DC Processes and SLAs
13 Dec 2021
Setting the scene
Pension administration processes often involve a number of interactions between different parties. Understanding the different roles and responsibilities, ensuring appropriate SLAs are in place for all steps, and managing risks in the handover is crucial to ensuring effective administration and a positive member experience. It’s important that as technology evolves and the parties involved change, the processes are revisited to ensure they continue to meet Trustee requirements.
Our client was implementing a new DC platform provider. The existing DB administration remained in-house. The new provider had proposed their standard SLAs, and the client wanted to ensure they were fit for purpose and in-line with good practice. We were appointed to use our experience and expertise to assess the SLAs and DC processes.
How do you determine an appropriate SLA?
To understand whether the proposed SLAs were appropriate, we undertook a review of the new DC processes and the interfaces between payroll, finance and the in-house administrator to:
- Ensure all activities were encapsulated within the SLA.
- Assess whether are any risks were present in the processes, particularly in the exchanges between parties.
- Understand how the activities completed by the platform provider sat within the whole end-to-end process, which is ultimately upon what the member experience is based.
We met openly with the programme manager and business analysts responsible for developing the new processes to ensure we had a full understanding, and to identify any constraints.
We also reviewed the SLAs proposed by the platform provider against what we would expect to see based on our experience of the market and client projects. We undertook an analysis of the number of DC administration transactions the client could expect to perform in the subsequent years using historic client data to help test whether the SLAs felt appropriate.
We reported to the client on our findings and gave our reassurance on the effectiveness of the processes, highlighting key risks and providing guidance on the proposed SLAs.
We also provided the client with a detailed end-to-end DC SLA for the DC processes encapsulating steps performed by all parties, and enabling the client to truly understand and measure the member experience.
The results
With our support, the client was able to negotiate alterations and reach a level of comfort with the SLAs proposed by their new provider (not only that these were in line with market practice, but also that they were appropriate for the volumes of work expected to be undertaken).

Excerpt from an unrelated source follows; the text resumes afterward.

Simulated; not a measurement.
{"material": "amorphous Si₉₀Sr₁₀ oxide", "nominal_atomic_percent": {"O": 65.52, "Si": 31.03, "Sr": 3.45}, "how_its_cells_were_made": "The learned potential PET-MAD-S 1.6 cooled 6 melts of about 100 atoms (starting temperature 4200 to 4500 K) at 91 to 99 K/ps, with its pressure corrected to DFT's, to 45% of their starting temperature, and then to 300 K in a few ps. VASP, in r²SCAN+rVV10 without spin, then relaxed each glass's atoms and volume at 0 K. Springs kept the hot anions from pairing. So fast a quench leaves more disorder than a real glass has, and the composition may really crystallise or unmix.", "cell": "Number 6 of 6. One cell's values scatter about the glass's.", "atoms_in_the_cell": {"O": 66, "Si": 31, "Sr": 4}, "structure": {"method": "A learned potential's quench, last relaxed in r²SCAN+rVV10 by our DFT code.", "cubic_cell_side_angstrom": 11.663, "positions_angstrom": {"O": [[6.69, 9.19, 1.47], [0.55, 8.14, 11.11], [0.45, 10.69, 0.16], [11.23, 8.8, 3.78], [9.66, 4.39, 1.8], [10.37, 4.63, 7.64], [9.78, 7.16, 7.04], [2.69, 5.81, 5.52], [3.72, 8.01, 8.7], [8.46, 11.18, 1.42], [8.68, 9.23, 3.21], [5.08, 4.1, 2.24], [6.38, 6.29, 7.14], [9.66, 1.36, 11.46], [7.23, 11.12, 8.34], [6.25, 5.8, 4.43], [4.5, 8.09, 3.59], [11.55, 5.81, 5.63], [6.66, 4.15, 8.6], [10.72, 2.3, 9.05], [8.8, 8.94, 8.72], [1.92, 1.16, 0.4], [8.19, 6.31, 9.04], [2.05, 3.77, 0.46], [1.5, 3.2, 9.54], [6.76, 10.97, 3.46], [6.16, 1.75, 7.51], [1.23, 6.79, 3.58], [5.09, 0.54, 5.12], [11.34, 3.39, 11.37], [0.83, 0.58, 9.76], [0.89, 1.7, 4.81], [6.63, 3.72, 5.93], [0.89, 5.6, 10.48], [9.8, 6.86, 2.7], [10.64, 7.13, 9.42], [4.7, 2.09, 0.33], [4.64, 11.32, 7.64], [8.82, 5.28, 5.58], [5.47, 0.82, 9.83], [7.89, 3.87, 3.69], [7.84, 6.24, 1.0], [6.16, 8.76, 8.68], [8.81, 1.96, 2.21], [0.94, 1.68, 7.37], [0.56, 2.4, 2.28], [7.16, 1.42, 0.13], [10.46, 6.25, 0.24], [10.41, 3.08, 3.99], [1.36, 8.77, 1.83], [5.4, 11.13, 0.38], [5.51, 1.49, 2.73], [1.21, 4.21, 4.06], [10.46, 9.0, 1.28], [5.09, 8.56, 11.08], [5.63, 6.38, 9.72], [7.31, 9.95, 10.68], [3.15, 2.4, 2.42], [9.08, 3.68, 9.96], [4.13, 10.79, 3.17], [2.15, 9.25, 4.22], [8.54, 2.74, 7.48], [3.14, 2.58, 6.09], [2.8, 10.74, 10.53], [4.2, 9.78, 5.6], [2.55, 0.03, 6.16]], "Si": [[1.6, 11.58, 11.09], [1.09, 4.06, 10.87], [1.09, 8.38, 3.38], [0.35, 2.86, 3.82], [5.92, 0.42, 8.35], [8.5, 1.05, 0.93], [3.76, 9.41, 3.99], [6.69, 5.81, 8.59], [10.02, 8.45, 2.76], [5.37, 0.12, 3.56], [7.42, 9.68, 9.09], [1.9, 2.42, 1.39], [5.66, 0.94, 11.42], [1.29, 5.68, 4.78], [6.95, 3.13, 7.39], [11.43, 6.76, 10.76], [10.12, 2.67, 10.69], [7.65, 10.16, 2.39], [9.19, 3.35, 2.93], [9.33, 5.95, 1.39], [0.29, 9.18, 0.67], [7.4, 4.82, 4.93], [6.07, 9.69, 0.05], [9.3, 7.39, 8.57], [10.14, 5.72, 6.39], [5.05, 7.89, 9.55], [4.14, 11.34, 6.1], [0.73, 1.93, 8.9], [1.94, 1.59, 6.06], [9.6, 3.48, 8.4], [4.69, 2.63, 1.87]], "Sr": [[4.66, 7.26, 6.03], [4.2, 4.02, 4.65], [5.81, 6.48, 2.1], [2.4, 9.89, 8.47]]}}, "density": {"method": "The volume that VASP's r²SCAN+rVV10 gave after the learned potential's quench.", "known_error": "It was 4% from the measured density (root mean square) in 45 oxide glasses and dense films.", "g_per_cm3": 2.38}, "thermal_conductivity": {"method": "Calculated by the harmonic theory of Allen and Feldman, in r²SCAN+rVV10 without spin, by our plane-wave PAW DFT code. That relaxed the cell's atoms again at its volume, to 0.003 eV/Å, and found its force constants by perturbation theory, at 500 eV and Γ. They were interpolated to 4×4×4 wavevectors, with the long-ranged forces of the Born charges. A mode's diffusivity sums its couplings to the others by the heat flux, and we gave that sum's delta function a Gaussian's standard deviation of 1.4 meV, which is four spacings of the lower half of the modes. The modes have Bose–Einstein statistics, and the structure is frozen at every temperature. Anharmonicity, the long free paths of sound waves, any electrons' heat and a film's interfaces are left out.", "known_error": "It usually reads low, and it failed its check on films. For about 55 bulk oxide glasses at room temperature, it gave a median 0.8 of the measured value, and 0.65 to 1.1 for eight in ten. About a quarter of those were measured as diffusivities, which we multiplied by our own heat capacities. For 19 oxide and nitride films the median was 0.8 too, but that range was 0.5 to 1.6, and it predicted the changes between one laboratory's films no better than assuming none. In–Zn and In–Ga–Zn oxides read 0.45 to 0.75, and no oxide of Hf or Zr could be checked. Other temperatures are nearly unchecked, and the cold values can be much lower still, as Si₃N₄'s was at 100 K.", "at_300_k_w_per_m_k": 0.748, "along_x_y_and_z_at_300_k_w_per_m_k": [0.592, 0.804, 0.847], "by_temperature_w_per_m_k": {"100 K": 0.391, "150 K": 0.528, "200 K": 0.624, "250 K": 0.695, "300 K": 0.748, "400 K": 0.822, "500 K": 0.869, "600 K": 0.901}}, "dielectric_response": {"method": "Perturbation theory in r²SCAN+rVV10 by our DFT code, on a shifted 2×2×2 mesh, with the ions' part from the harmonic modes at Γ. One soft mode can dominate that part in a cell.", "known_error": "These weren't themselves checked against measurements. In 356 oxide cells both constants were a median 2% above those of a method in VASP, whose static constant erred by about 25% against measured oxides. That one was 1.6 to 1.8 times too high for five of nine films with much La or Zr, and only 0.4 to 0.6 of the four highest measured constants, those of Nb₂O₅, SrTa₂O₆, LaLuO₃ and a bismuth borate.", "electronic_dielectric_constant": 2.18, "static_dielectric_constant": 4.73, "mean_born_charges_e": {"O": -1.61, "Si": 3.12, "Sr": 2.36}}, "run_times": ["r²SCAN+rVV10 relaxation, perturbation theory with a field and Allen–Feldman sums in our DFT code (101 atoms): 514 s on 16 vCPUs (AMD EPYC)."]}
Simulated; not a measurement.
{"property": "formation energy and charge levels of a defect in a 2D semiconductor or insulator", "host": "monolayer HfS₂ (1T)", "formula": "HfS2", "defect": "an interstitial of S inside the layer", "symbol": "S_i", "series": ["Interstitials in monolayer HfS₂, with what is put in changing", "Monolayers with S as an interstitial, with the host changing"], "method": "Plane-wave PAW DFT in our DFT code, on a free-standing monolayer that repeats only in its plane, with no symmetry and no vibrations. r²SCAN+rVV10 made 78 rough relaxations in a cell of 36 sites at one k-point, from different sites, remade bonds, random moves and net spins, and from the lowest neutral shapes among 120 relaxations in the learned potential PET-MAD and in another. r²SCAN+rVV10 relaxed the lowest few at each charge in the main cell of 108 sites at Γ, and HSE06, which has no dispersion here, relaxed the lowest few of those, and each charge's shape at the next. r²SCAN+rVV10 also tried HSE06's lowest. rev-vdW-DF2 relaxed only r²SCAN+rVV10's lowest, or failing that HSE06's. Each of these three functionals has its own lattice, which is held. Forces were brought under 0.025 eV/Å. The charges from −2 to +2 were tried. The screened hybrid is a single point on HSE06's structure. It is r²SCAN with a share of exact exchange that follows the sheet's calculated screening, from 10% at short range to 100% at long range. Spin–orbit coupling is only in the values that name it, which are single points with any moment along the normal. Each listed charge's lowest state in the main cell was tested by our DFT code's search for lower electronic states. A charged cell is corrected to a lone defect by our own form of the dielectric-slab correction (after Komsa and others, Phys. Rev. X 4, 031044), with r²SCAN+rVV10's static polarisabilities and the far atoms' potentials.", "lab_check_and_known_error": "This kind missed its lab check for levels, sites and ionisation energies, and passed it for the type of doping. The levels were measured by tunnelling in Mo and W dichalcogenides on substrates, while these sheets are free, and are themselves uncertain by 0.1 to 0.35 eV. With spin–orbit shifts added, HSE06's one-electron levels missed 21 measured depths by 0.30 eV on average (14% of the gap, against a mark of 10%), mostly by being shallower, and ordered 87% of clearly different pairs rightly. Its charge transition levels missed 12 by 0.29 eV (15%), the screened hybrid's by 0.27 (14%), and both ordered only 55% rightly. HSE06 had the measured type of doping in 24 of 26 cases, and the site, shape or spin in 10 of 14, some of them measured on thicker crystals, and two hosts' ionisation energies missed by 3% on average. Before doubtful measurements were set aside those were 25 of 29, 10 of 15 and, for three hosts, 6%. No formation energy was checked against a measurement. In r²SCAN+rVV10, and mostly in Mo and W dichalcogenides, a cell about twice as large moved formation energies and levels by 0.02 eV on average (under 1% of the mean energy or gap), though a shallow carrier's can move by 0.2. In that functional VASP repeated 49 formation energies to 0.02 eV on average (0.7% of their mean size), and 99 levels to under 0.01 eV (0.3% of the gap). In 59 cases from across this kind, a search with three times the starts found an HSE06 state that was over 0.1 eV lower (4% of a typical gap) at 10 of 195 charges, by up to 0.85 eV, though at none in a Mo or W dichalcogenide.", "definitions": "A defect counts as named while its guests stay near their sites and no other atom leaves its own by most of a bond. Other defects of the same atoms, such as swaps, weren't searched in full. Charge transition levels are thermodynamic, between the lowest shapes and spins found at each charge, and include the weakly screened energy of charging a sheet in vacuum. Of the band gaps, only the screened hybrid's and G₀W₀'s have that energy too, so a level just beyond another method's edge (a negative depth) can be inside a free sheet's gap. The screened hybrid's depths can be a few tenths of an eV too large, as its gap is mostly wider than G₀W₀'s and lacks spin–orbit coupling. A substrate or a dielectric would narrow the gap, and make donors and acceptors shallower. A carrier spreads over the cell if its mean weight on the outer half of the atoms is over 60% of that on all. A charge that is only such a carrier isn't counted, and a method that doesn't hold a charge has no value for its levels. A defect that is positive at mid-gap acts as a donor, and one that is negative as an acceptor, while a neutral one may still be a deep trap. There two charges are given where a level lies within 0.1 eV, and a neutral defect's spread carrier counts as given up. The screening length is 2π times the in-plane polarisability. One-electron levels are Kohn–Sham eigenvalues above that method's valence band, aligned by the far atoms with no charge correction. They're among the ten bands on either side of the last filled one, less those that spread over the cell. Without spin or spin–orbit coupling each holds two electrons. HSE06's solid reservoirs have r²SCAN+rVV10's cells, which are scaled to its own minimum unless they hold layers, chains or molecules. In a limit that is rich in one of the host's elements, the monolayer sets the other's, and no further compound is considered. A method in which the monolayer is unstable against its elements has no such limits. Heights count from the bent sheet, and nearest atoms are in Å from the defect's middle, with z along the normal. Moments are Hirshfeld's. A small v is a vacancy.", "notes": ["In HSE06 and r²SCAN+rVV10 neutral S_i is metastable, since the same atoms are lower as another defect, which is described at the end. No barrier between them was calculated, and no other value is of that form.", "At the charge +2 the atoms ended in HSE06 as another defect than when neutral, or didn't settle, so the levels and the stable charges leave it out.", "At the charge +1 the atoms ended in HSE06 as another defect than when neutral, or didn't settle, so the levels and the stable charges leave it out.", "At the charge -1 the atoms ended in HSE06 as another defect than when neutral, or didn't settle, so the levels and the stable charges leave it out.", "At the charge -2 the atoms ended in HSE06 as another defect than when neutral, or didn't settle, so the levels and the stable charges leave it out."], "host_values": {"lattice_constants_Å": {"HSE06": [3.649], "r²SCAN+rVV10": [3.633], "rev-vdW-DF2": [3.629]}, "bonds_in_HSE06_Å": {"Hf–S": [2.55]}, "band_gap_eV": {"HSE06": 2.18, "screened hybrid": 3.05, "r²SCAN+rVV10": 1.63, "rev-vdW-DF2": 1.22, "r²SCAN+rVV10 with spin–orbit coupling": 1.56, "G₀W₀ from r²SCAN, on HSE06's structure": 3.04}, "valence_band_from_the_vacuum_eV": {"HSE06": -7.06, "screened hybrid": -7.5, "r²SCAN+rVV10": -6.71, "rev-vdW-DF2": -6.52, "r²SCAN+rVV10 with spin–orbit coupling": -6.64}, "static_screening_length_in_r²SCAN+rVV10_Å": 101.8, "carriers_trapped_by_the_perfect_sheet": {"about": "In the same cells and methods, the sheet with no defect was searched for a pair of holes or of electrons that traps itself, from joined atoms and broken bonds, and in HSE06 for a single carrier, from a few distortions. A positive depth means that they are lower trapped than in the band, and a negative one that the state is metastable. No barrier to trapping was calculated, and none of this was checked against a measurement.", "states": [{"carriers": "two holes", "structure_in_HSE06": "Of the host's atoms, these have drawn together: S–S from 3.65 to 2.09 Å. Of the host's atoms, these have drawn apart: Hf–S from 2.55 to 3.66 Å (×2). The sheet bends by 0.2 Å across the cell.", "transition": "(+2/0)", "above_the_valence_band_eV": {"HSE06": -0.27, "screened hybrid": 0.06, "r²SCAN+rVV10": -0.7}}]}, "formation_energy_eV_per_formula_unit": {"HSE06": -5.32, "r²SCAN+rVV10": -5.21, "rev-vdW-DF2": -4.72}}, "formation_energy_when_neutral_eV": {"caution": "Some of these results are doubtful; see the notes after them.", "from α-S": {"HSE06": 3.71, "r²SCAN+rVV10": 3.94, "rev-vdW-DF2": 3.55}, "Hf-rich": {"HSE06": 6.37, "r²SCAN+rVV10": 6.55, "rev-vdW-DF2": 5.91}, "S-rich": {"HSE06": 3.71, "r²SCAN+rVV10": 3.94, "rev-vdW-DF2": 3.55}, "notes_on_the_results": {"caution": ["At the charge 0 the same atoms were 2.8 eV lower as another defect, in HSE06, which isn't counted. The defect bends or strains the whole cell, so its energies depend on the cell's size, and a substrate would change them."]}}, "energy_released_as_the_free_neutral_atom_joins_the_sheet_eV": {"HSE06": -0.88, "r²SCAN+rVV10": -0.87, "rev-vdW-DF2": -0.4}, "charge_with_the_Fermi_level_at_mid_gap": {}, "charges_stable_within_the_gap": {"HSE06": [0], "screened hybrid": [0]}, "charge_transition_levels": [], "agreement_of_the_methods": "HSE06, r²SCAN+rVV10 and rev-vdW-DF2 agree on the sign of the formation energy from the elements, and span 0.39 eV, or 10% of the largest.", "states": [{"charge": 0, "method": "HSE06", "net_spin_μB": 0, "structure": "One S lies 1.27 Å from the sheet's middle plane, in line with a site of S on the sheet's far side along the normal, with 1 S at 2.08 Å and 3 Hf at 2.53 Å. The sheet bends by 0.7 Å across the cell.", "Bader_charges_e": ["S -0.51"], "one_electron_levels_in_the_gap_eV": {"HSE06": [], "r²SCAN+rVV10 with spin–orbit coupling": ["1.48 (×2): empty"]}, "nearest_atoms": ["S 0.00 0.00 -1.88", "S 0.00 0.00 0.20", "Hf 0.00 -2.35 -0.94", "Hf -2.04 1.18 -0.94", "Hf 2.04 1.18 -0.94", "S 2.31 -1.34 -2.11", "S 0.00 2.67 -2.11", "S -2.31 -1.34 -2.11"]}], "the_same_neutral_atoms_as_another_defect": {"lower_by_eV": {"HSE06": 2.81, "r²SCAN+rVV10": 2.97}, "method": "HSE06", "net_spin_μB": 0, "structure": "One S lies 0.60 Å outwards and 1.05 Å sideways from a site of S, with 1 S at 2.07 Å and 2 Hf at 2.59 and 2.62 Å. From it, that site's other neighbours are 1 Hf at 3.87 Å. One S lies 0.60 Å outwards and 1.04 Å sideways from a site of S, with 1 S at 2.07 Å and 2 Hf at 2.59 and 2.61 Å. The sheet bends by 0.3 Å across the cell."}, "run_times": ["r²SCAN+rVV10 single point in our DFT code (36 atoms): 14 s on 4 vCPUs (AMD EPYC).", "r²SCAN+rVV10 rough relaxations of the search, up to eight in turn, in our DFT code, 18 runs (37 atoms): 46 to 1,054 s each on 4 vCPUs (AMD EPYC, Intel Xeon).", "relaxations with a learned potential, and not DFT (37 atoms): 17 s on one shared H100.", "relaxations with the learned potential PET-MAD, and not DFT (37 atoms): 68 s on 16 vCPUs (Intel Xeon).", "r²SCAN+rVV10 single point in our DFT code, 7 runs (108 to 109 atoms): 43 to 93 s each on 16 vCPUs (AMD EPYC).", "r²SCAN+rVV10 relaxation in our DFT code, 12 runs (109 atoms): 93 to 427 s each on 16 vCPUs (AMD EPYC).", "HSE06 single point in our DFT code (108 atoms): 17 s on one H200.", "HSE06 relaxation in our DFT code, 11 runs (109 atoms): 13 to 45 s each on one H200.", "HSE06 relaxation in our DFT code, 7 runs (109 atoms): 12 to 73 s each on one H100.", "r²SCAN+rVV10 search for a lower electronic state in our DFT code, 7 runs (109 atoms): 190 to 541 s each on 16 vCPUs (AMD EPYC).", "HSE06 search for a lower electronic state in our DFT code, 3 runs (109 atoms): 33 to 48 s each on one H100.", "HSE06 search for a lower electronic state in our DFT code, 4 runs (109 atoms): 39 to 72 s each on one H200.", "screened hybrid single point in our DFT code (108 atoms): 38 s on one H200.", "screened hybrid single point with a search for a lower electronic state in our DFT code (109 atoms): 47 s on one H100.", "rev-vdW-DF2 single point in our DFT code (108 atoms): 30 s on 16 vCPUs (AMD EPYC).", "rev-vdW-DF2 relaxation with a search for a lower electronic state in our DFT code, 5 runs (109 atoms): 76 to 228 s each on 16 vCPUs (AMD EPYC).", "r²SCAN+rVV10 spin–orbit single point in our DFT code (108 atoms): 22 s on one H100.", "r²SCAN+rVV10 spin–orbit single point with a search for a lower electronic state in our DFT code, 5 runs (109 atoms): 18 to 35 s each on one H200.", "screened hybrid single point with a search for a lower electronic state in our DFT code, 4 runs (109 atoms): 40 to 165 s each on one H200."]}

By reviewing the DC processes, we were able to help our client put in place an end-to-end SLA, which covers each step in the process, including internal parties like payroll and HR. Our review has helped the client, platform provider and in-house administration team mitigate risk inherent in the processes and develop detailed work instructions, with clear demarcation of responsibilities between the parties.
Each party has now signed up to these SLAs and they are an effective tool for monitoring the efficiency of a process. However, it is equally important that the aim to hit an SLA target doesn’t sacrifice process and output quality. It is about striking the right balance between timeliness of a process, and the quality of the member experience.
Key learnings
- Understanding the processes is critical to ensuring all activities are captured in provider SLAs and any risks are being appropriately managed by the provider before entering into a contractual arrangement.
- End-to-end SLAs that belong to the provider can help the Trustee see through the full process and where each activity is undertaken.
- SLAs help to monitor the effectiveness, efficiency and timeliness of a process. But they cannot measure quality. Putting in the wrong SLA, can damage quality service delivery, so the right balance needs to be struck.